British Colonial Penal Law Sought to Smear India and today’s Pakistan with Alleged Promiscuity Encouraged by the Sari

Bandana Tewari addresses British colonization and the ‘chastity’ of women being smeared with the alleged ‘promiscuity’ of the sari. It was declared that Indian women had to wear undergarments, under their saris.

“A pity indeed, as a living, breathing cloth that was replete with the symbolism of an untameable spirit and the ferocity of feminine energy, was stripped in the name of sartorial morality,” writes Tewaru.

It’s only last year that a Pakistan court outlawed ‘virginity tests’ in the Punjab province in the case of rape. AOC wrote about India changing the law perhaps a decade ago. I was horrified reading the law as summarized here, an explanation that gives an extra punch to Tewaru’s concept about British colonial rule focused on sartorial morality at the expense of feminine energy and spirit:

The colonial-era test which Justice Ayesha Malik ruled as unconstitutional involves inserting two fingers into the vagina of the victim to test its laxity and for the presence of a hymen to determine whether or not the victim is “habituated to sexual intercourse”. In cases of rape, consent isn’t something that can be ‘objectively quantified’, and Zainab Z. Malik argues that the test is used to ‘decode’ consent. If the victim isn’t a virgin, courts are reluctant to consider a victims claim of rape because the victim character isn’t in line with what is deemed ‘chaste’ or ‘pure’.

Let us note that it was Pakistan’s first female Supreme Court Justice Ayesha Malik, a judge of the Lahore High Court, who struck down the procedure being used with rape victims who wanted to prosecute a case.

Malavika Sarukkai: ‘Thari - The Loom’ [2018]

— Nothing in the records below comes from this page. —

Calculated properties

Q: What does WC give for Co4Zr3Hf3Sc4 in P-1, No. 2 (remark: doubtful: it includes the strain energy of another functional's geometry)?
A: The energy of mixing from Sc2Zr3Co2 and Sc2Hf3Co2 in the C2/m structure is 2.048 meV/atom.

{"compound": "Sr2BiBr (strontium bismuth bromide)", "space_group": "R-3m", "method": "HSE06", "maximum zone-centre vibrational frequency of the computational cell [cm-1]": 132.5}
{"compound": "intermetallic BaMgPd2Zn2", "space_group": "P-3m1", "system": "+1% biaxial strain in the (11-20) plane", "method": "r2SCAN+SOC", "calculated energy band gap [eV]": 0.00}
{"compound": "AlAsIn3N3", "space_group": "Cm", "method": "HSE06", "volume per atom [Å^3/atom]": 16.5}
{"compound": "NiAs-type niobium monosulfide", "system": "+2% uniaxial strain along [1-100]", "method": "HISS", "electronic density of states near the Fermi level (within about 0.2 eV) [states/eV per atom]": 0.483, "mean Fermi speed [10⁵ m/s]": 7.433, "E_strained − E_unstrained [meV atom⁻¹]": 4.165, "uniaxial normal stress (compression negative) [GPa]": 4.483}
{"compound": "AsIn6P3Sb2", "space_group": "P1", "method": "PBEsol+D3", "remark": "doubtful: it includes the strain energy of another functional's geometry", "E_form [eV per atom]": -0.14}
{"compound": "TiTa2WN4 (titanium tantalum tungsten nitride)", "space_group": "P3m1", "method": "PET-OMAD-S (machine-learned potential)", "remark": "without LO-TO splitting", "highest Γ-point phonon frequency [cm-1]": 615}
{"compound": "intermetallic TiCu", "space_group": "Pmma", "method": "MACE-MPA-0 (machine-learned potential)", "volume per atom [Å^3/atom]": 14.4, "observed": "TiCu (P4/mmm): volume = 14.08 Å³/atom (diffraction)"}
{"compound": "Br6CsLi2Sb", "space_group": "R-3", "method": "PBEsol", "Debye temperature ΘD from the average sound velocity [K]": 135.5}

Calculated properties

## orthorhombic O4 V1 Y1 (Cmcm, orthorhombic)
GGA-PBEsol results
volume: 14.8 Å³ per atom
lab value: O4 V1 Y1 (I41/amd): volume = 13.28 Å³/atom (diffraction)

## orthorhombic Al2 As1 Ga1 P2 (Imm2, orthorhombic)
r²SCAN+rVV10 results
volume: 21.1 Å³ per atom

## tetragonal Al3 La1 Pt1 (I4mm, tetragonal)
sX-LDA results
volume: 19.7 Å³ per atom

## monoclinic Ag2 La1 Te4 Y1 (P2_1, monoclinic)
MACE-MPA-0+D3(BJ) (machine-learned potential) results
volume: 29.8 Å³ per atom

## Au5Ge (C2/m)
BEEF-vdW results
remark: doubtful: it relaxed to a cell whose proportions differ from the given one's by over 8%
volume: 18.8 Å³ per atom

## monoclinic Ca1 O4 W1 (P2/c, monoclinic), (100) plane strained biaxially by -0.8%
r2SCAN meta-GGA results
volume: 12.6 Å³ per atom
lab value: unstrained Ca1 O4 W1 (I41/a): volume = 13.03 Å³/atom (diffraction)

## Heusler MnCo2Ge, at 2.5 GPa
r2SCAN meta-GGA results
volume: 11.4 Å³ per atom

## monoclinic Cu2SnS3, uniaxial strain ∥ [001]: +1%
N12 results
volume: 19.7 Å³ per atom
lab value: unstrained Cu2SnS3 (Cc): volume = 20.11 Å³/atom (diffraction)

## orthorhombic Pd1 Pt1 Ti2 (Cmmm, orthorhombic)
MACE-MPA-0 (machine-learned potential) results
volume: 15.6 Å³ per atom

## Ti2Sn (P63/mmc)
DFT-LDA results
volume: 17.1 Å³ per atom
lab value: volume = 17.81 Å³/atom (diffraction)

## tetragonal Pb4 Pd1 Pt1 (P4/mmm, tetragonal)
HISS results
volume: 25.2 Å³ per atom

## tetragonal K2 Li2 S1 Se1 (P4mm, tetragonal)
PET-OMat-S (machine-learned potential) results
volume: 23.5 Å³ per atom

In the winter of 2018, the renowned Indian dance artiste Malavika Sarukkai performed her dramatic composition ‘Thari - The Loom’, a deeply nuanced work inspired by the sari, at the Kennedy Centre. Sarah L. Kaufman, the Pulitzer Prize-winning dance critic of The Washington Post and the author of The Art Of Grace: On Moving Well Through Life wrote in her critique: “The simple elegance of a sari, unstitched and exquisitely draped, rather than bound up by zippers, buttons or belts, offers a wealth of associations. ‘As a young dancer, the sari was a proclamation, a sense of purpose,’ a voice-over tells us. The garment, bestowing confidence and dignity on its wearer, eventually became “an emotion, a state of mind.”

To close this outrageously well-written and sensitive short essay on the sari — a piece of fashion writing that elevates the female experience, Bandana Tewar closes:

The sari, this enduring piece of art, is the repository of our past and present. And to paraphrase Fiona Dolenga, a brilliant choreographer from New York, in the book Dance Of The Weave, the fabric that can metaphorically emulate so many natural forces—rivers, oceans, lagoons, flames, clouds, mountains, oil, vapour, flowers, blood, molten lava—is also symbolic of the struggle and the grace of the female experience.